The compiler has to work harder if you introduce multiple variables within the query’s scope. You can do this with a let clause. Example 10-6 performs the same job as Example 10-3, but I’ve introduced a new variable called numFormat to refer to the number format. This makes my where clause shorter and easier to read, and in a more complex query that needed to refer to that format object multiple times, this technique could remove a lot of clutter.

Example 10-6. Query with a `let` clause

IEnumerable<string> commaCultures =
    from culture in CultureInfo.GetCultures(CultureTypes.AllCultures)
    **let numFormat = culture.NumberFormat**
    where numFormat.NumberDecimalSeparator == ","
    select culture.Name;

When you write a query that introduces additional variables like this, the compiler automatically generates an anonymous type with a property for each of the variables so that it can make them all available at every stage. To get the same effect with ordinary method calls, we’d need to do something similar, as Example 10-7 shows.

Example 10-7. How multivariable query expressions expand (approximately)

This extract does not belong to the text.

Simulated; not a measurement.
{"film": "amorphous In–Ga–Zn oxide (In:Ga:Zn = 1:2:1)", "defect": "one added H", "method": "Plane-wave PAW DFT in VASP 6.6.1, with the potentials In_d, Ga_d_GW, Zn, O and H, at 450 eV, in a periodic amorphous cell of about 72 metal atoms, made self-consistent at the one k-point (¼, ¼, ¼). Each run begins with a rough one in PBEsol, which in a charged cell gives a BRMIX warning, as it starts from neutral atoms. Every run is a single point at a structure that r²SCAN relaxed in our DFT code, in a cell that a learned potential had quenched. A defect's structure is a minimum from a search about one site. It needn't be the lowest there, nor its charge the stable one. The cell has one defect for about 100 O, and a uniform background cancels any charge. Its O are matched to the perfect film's by the least movement, which also names any vacant site, and a distance from the defect is from the nearest of that site and its H. r²SCAN and LAK are meta-GGAs, and HSE06 is a screened hybrid. A shift is a core electron's binding energy, as XPS sees it, less its element's mean in the perfect cell. An initial-state shift has no hole, and is that of the depth of r²SCAN's 1s level, for the metals too. A shift with the hole comes from the cost in total energy of taking an electron from one atom's O 1s, In 3d, Ga 2p or Zn 2p shell and out of the cell, while the valence electrons relax, without spin, and the atoms and the other core electrons are held. That cost less the 1s level's depth is set against its mean over eight O, or two atoms of that metal, drawn at random from the perfect cell, and the difference is added to the initial-state shift. A defect's cell is aligned with the perfect one on the levels of the half of the atoms that lie furthest from the defect. The atoms described are any hydroxyl's O, the nearest metal to any H on metal and, where electrons are trapped, the nearby metal or pair of metals whose spheres gain most s electrons in r²SCAN. Beside an H, those must also match the metals that hold the electrons in our DFT code. In a few per cent of traps, the second metal so chosen holds little of them. If that leaves no O or no metal, the most changed one is added, which is that within 4 Å whose 1s level the defect moves most, up or down. In, Ga and Zn count as bonded to O within 2.65, 2.35 and 2.5 Å, and to H within 2.45, 2.2 and 2.25, and H to O within 1.3.", "film's_making": "The film is modelled by 8 cubic, periodic and stoichiometric cells of 171 atoms, with no surface and no hydrogen of their own. A learned potential cooled each from a melt, at 10 K/ps from 1,900 to 700 K, at no pressure. r²SCAN relaxed the cells to zero pressure, though a cube keeps a shear stress of about 1 GPa, and aged them: it put a vacancy (neutral, and +2) or a proton at each O, or a hydride beside each metal atom, relaxed, undid that and relaxed again, and kept any form that was over 0.04 eV lower with no O–O or metal–metal bond. A wider search can still find lower ones. A sputtered or ALD film isn't made so, and its structure may differ.", "known_errors": "An initial-state shift can have the wrong sign beside a defect: in our first 450 or so defects, r²SCAN's hole added 0.4 to 1.0 eV at a hydroxyl, and took 0.3 to 1.0 eV from a metal with trapped electrons, 0.2 ± 0.1 from a hydride's metal and 0.1 ± 0.2 from an O beside a vacancy. Beside a charged defect that was alone, with no free carriers, the shifts would be roughly 0.2 eV higher for each positive charge and lower for each negative one, which can be 100% of them, and that isn't added. The few drawn atoms leave the zero of the shifts with a hole unsure by about 0.04 eV, or 8% of a shift of 0.5 eV. In five defects' cells, a cutoff of 600 eV or four k-points moved r²SCAN's shifts by at most 0.01 eV, or 2% of their mean size. Between gases, such shifts were within about 5% of those of PySCF with all electrons, though each metal had only two or three gases. No larger cell was tried, and no second code has repeated a film.", "lab_check": "Against hydroxyls' measured O 1s shifts in eight crystalline hydroxides and oxyhydroxides, r²SCAN's were 13% (0.15 eV) off on average, mostly too small, which passes our bar of 25%. LAK's were 11% off, and HSE06's 12%. In amorphous InGaZnO₄, ZnGa₂O₄ and ZnAl₂O₄, seven separations of O 1s from a metal's line, less the same in that metal's own oxide, were 78% (0.19 eV) off in r²SCAN, which misses that bar, though the sources themselves scatter by about 0.3 eV. The shifts of metal–metal bonds in GaSe and InSe had the right sign and were 33% too small, but are too few for a test. No shift at a vacancy or a hydride was checked.", "series": "XPS shifts: added H atoms in amorphous In–Ga–Zn oxide (In:Ga:Zn = 1:2:1)", "cell": {"name": "cell 2, site 124", "atoms_with_no_defect": "In18 Ga36 Zn18 O99", "side_Å": 12.88, "film's_density_g/cm³": 5.66}, "charge": "−1", "hydrogen_is": "a hydroxyl", "atoms_within_4_Å_of_the_defect_or_described_below,_by_their_numbers_in_this_cell,_xyz_in_Å": "H 171: 0.00 0.00 0.00; O 84: 0.61 -0.75 -0.11; O 123: -1.02 -0.50 2.00; O 83: 1.14 2.05 -0.45; Ga 19: 0.41 -1.69 1.70; In 16: 2.35 0.31 -0.80; O 85: 1.04 1.72 2.17; Ga 50: -0.60 1.15 2.76; O 109: -1.93 2.27 -0.68; O 126: -0.76 0.73 -2.99; O 124: 2.07 -0.99 2.29; In 12: -0.20 2.55 -2.01; O 105: 0.05 -3.26 0.74; Ga 32: -2.73 -1.15 1.54; In 11: -0.12 -1.20 -3.14; O 79: 1.97 -0.78 -2.62; O 130: -2.70 -2.24 0.07; O 137: -0.23 -3.00 -2.04; Ga 33: 1.45 3.31 0.90; Ga 47: 2.43 0.74 2.83; O 102: -3.64 0.38 1.17; Ga 29: -3.54 1.51 -0.31; O 114: -1.76 2.53 2.40; Ga 31: -1.64 -3.42 -0.93; In 2: 1.38 -3.56 -0.88; Ga 46: 4.52 1.19 0.48", "about_this_form": ["Its H is bonded as at charge +1, and metals nearby trap the two further electrons. In HSE06 such forms nearly always lie over their site's form at +1, even with the Fermi level at the conduction edge.", "The film doesn't go back once this defect is undone, so its changes include a lasting rearrangement."], "atoms": [{"line": "O 1s of atom 84", "is": "a hydroxyl's O", "neighbours_(and_how_many_O_each_metal_has)": "Ga at 2.05 Å (5 O), In at 2.15 Å (3 O); H at 0.969 Å", "from_the_defect_Å": 0.97, "in_the_perfect_film": "Ga at 1.84 Å (4 O), Zn at 2.00 Å (4 O), In at 2.07 Å (5 O)", "moved_from_there_Å": 3.19, "initial-state_shift_in_r²SCAN_eV": 0.36, "of_which_the_change_from_the_perfect_film_eV": 0.36, "shift_with_the_hole_eV": {"r²SCAN": 1.07, "LAK": 1.22, "HSE06": 1.06}}, {"line": "In 3d of atom 16", "is": "a metal with a share of the trapped electrons", "neighbours": "O at 2.15, 2.15 and 2.15 Å; nearest metal Ga at 2.67 Å", "from_the_defect_Å": 2.5, "in_the_perfect_film": "O at 2.07, 2.10, 2.17, 2.20 and 2.24 Å; nearest metal Ga at 2.94 Å", "moved_from_there_Å": 1.03, "s_electrons_gained_in_r²SCAN": 0.15, "initial-state_shift_in_r²SCAN_eV": 0.33, "of_which_the_change_from_the_perfect_film_eV": -0.02, "shift_with_the_hole_eV": {"r²SCAN": -0.06, "LAK": -0.06, "HSE06": -0.08}}, {"line": "Ga 2p of atom 46", "is": "a metal with a share of the trapped electrons", "neighbours": "O at 1.84, 1.86 and 1.89 Å; nearest metal In at 2.67 Å", "from_the_defect_Å": 4.7, "in_the_perfect_film": "O at 1.80, 1.83, 1.84 and 1.86 Å; nearest metal Zn at 3.07 Å", "moved_from_there_Å": 0.38, "s_electrons_gained_in_r²SCAN": 0.06, "initial-state_shift_in_r²SCAN_eV": 0.27, "of_which_the_change_from_the_perfect_film_eV": 0.33, "shift_with_the_hole_eV": {"r²SCAN": -0.17, "LAK": -0.23, "HSE06": -0.17}}], "other_atoms_within_4_Å": {"columns": "the atom (and its neighbours), its distance from the defect in Å, its initial-state shift in r²SCAN, and the change in that from the perfect film, in eV", "rows": ["O 123 (Ga3) 2.30 0.62 -0.20", "O 83 (In2Ga) 2.39 -0.73 -0.36", "Ga 19 (5 O, was 4 O) 2.43 0.26 -0.04", "O 85 (Ga3) 2.96 -0.20 0.02", "Ga 50 (4 O) 3.05 0.17 -0.08", "O 109 (In2Ga) 3.06 -0.33 0.01", "O 126 (In2Ga) 3.17 -0.22 -0.20", "O 124 (Ga2Zn) 3.24 0.39 0.03", "In 12 (6 O) 3.25 -1.07 -0.33", "O 105 (In2Ga) 3.34 0.05 -0.12", "Ga 32 (4 O) 3.34 0.35 0.07", "In 11 (5 O) 3.37 -0.11 0.06", "O 79 (In2Ga) 3.37 0.14 -0.26", "O 130 (Ga3) 3.51 0.34 -0.03", "O 137 (In2Ga) 3.64 0.45 -0.03", "Ga 33 (5 O) 3.72 -0.28 -0.03", "Ga 47 (4 O) 3.80 0.01 -0.04", "O 102 (InGa2) 3.84 0.33 0.05", "Ga 29 (4 O) 3.86 -0.11 0.02", "O 114 (In3Ga) 3.91 0.14 -0.01", "Ga 31 (4 O) 3.91 0.30 0.08", "In 2 (4 O) 3.92 0.45 0.18"]}, "initial-state_shifts_in_r²SCAN_of_the_cell's_98_O_other_than_a_hydroxyl's": {"mean_change_from_the_perfect_film_of_the_12_within_4_Å_eV": -0.09, "greatest_eV": {"here": 0.91, "at_the_same_sites_in_the_perfect_film": 0.82}, "number_over_+0.8_eV": {"here": 1, "at_the_same_sites_in_the_perfect_film": 1}}, "rough_addition_to_the_shifts_beside_the_defect_if_it_were_alone,_with_no_background_or_free_carriers,_as_a_point_charge_in_the_film's_calculated_static_permittivity_eV": -0.22, "mean_seconds_for_one_hole_on_16_vCPUs,_with_the_last_two_starting_from_r²SCAN's_orbitals": {"the start in PBEsol": 294, "r²SCAN": 494, "LAK": 489, "HSE06": 3170}, "run_times": ["r²SCAN ground state, with core levels and field gradients, in VASP, 2 runs (171 to 172 atoms): 745 to 778 s each on 16 vCPUs (AMD EPYC).", "single points with a core hole in r²SCAN, then LAK, then HSE06, in VASP, 3 runs (172 atoms): 3,945 to 5,284 s each on 16 vCPUs (AMD EPYC, Intel Xeon).", "LAK ground state, with core levels and field gradients, in VASP (172 atoms): 1,079 s on 16 vCPUs (AMD EPYC).", "HSE06 ground state, with core levels and field gradients, in VASP (172 atoms): 2,835 s on 16 vCPUs (AMD EPYC)."]}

IEnumerable<string> commaCultures =
    CultureInfo.GetCultures(CultureTypes.AllCultures)
    .Select(culture => new { culture, numFormat = culture.NumberFormat })
    .Where(vars => vars.numFormat.NumberDecimalSeparator == ",")
    .Select(vars => vars.culture.Name);

No matter how simple or complex they are, query expressions are nothing more than a specialized syntax for method calls.

Deferred Evaluation

LINQ to Objects has been designed to work well with sequences like the one returned by the Fibonacci method in Example 10-8. That returns a never-ending sequence—it will keep providing numbers from the Fibonacci series for as long as the code keeps asking for them. I have used the IEn⁠ume⁠rab⁠le<Big⁠Inte⁠ger> returned by this method as the source for a query expression.

Example 10-8. Query with an infinite source sequence

using System.Numerics;

static IEnumerable<BigInteger> Fibonacci()
{
    BigInteger n1 = 1;
    BigInteger n2 = 1;
    yield return n1;
    while (true)
    {
        yield return n2;
        BigInteger t = n1 + n2;
        n1 = n2;
        n2 = t;
    }
}

IEnumerable<BigInteger> evenFib = from n in Fibonacci()
                                  where n % 2 == 0
                                  select n;

foreach (BigInteger n in evenFib)
{
    Console.WriteLine(n);
}

This will use the Where extension method that LINQ to Objects provides for IEnumerable. You could imagine an implementation of Where that iterates through its source collection, putting items that match the criteria into a List that it returns once it has worked through the whole input. But if it worked that way, this program would never make it as far as displaying a single number. Where can never work its way through the whole input here because my Fibonacci enumerator is infinite.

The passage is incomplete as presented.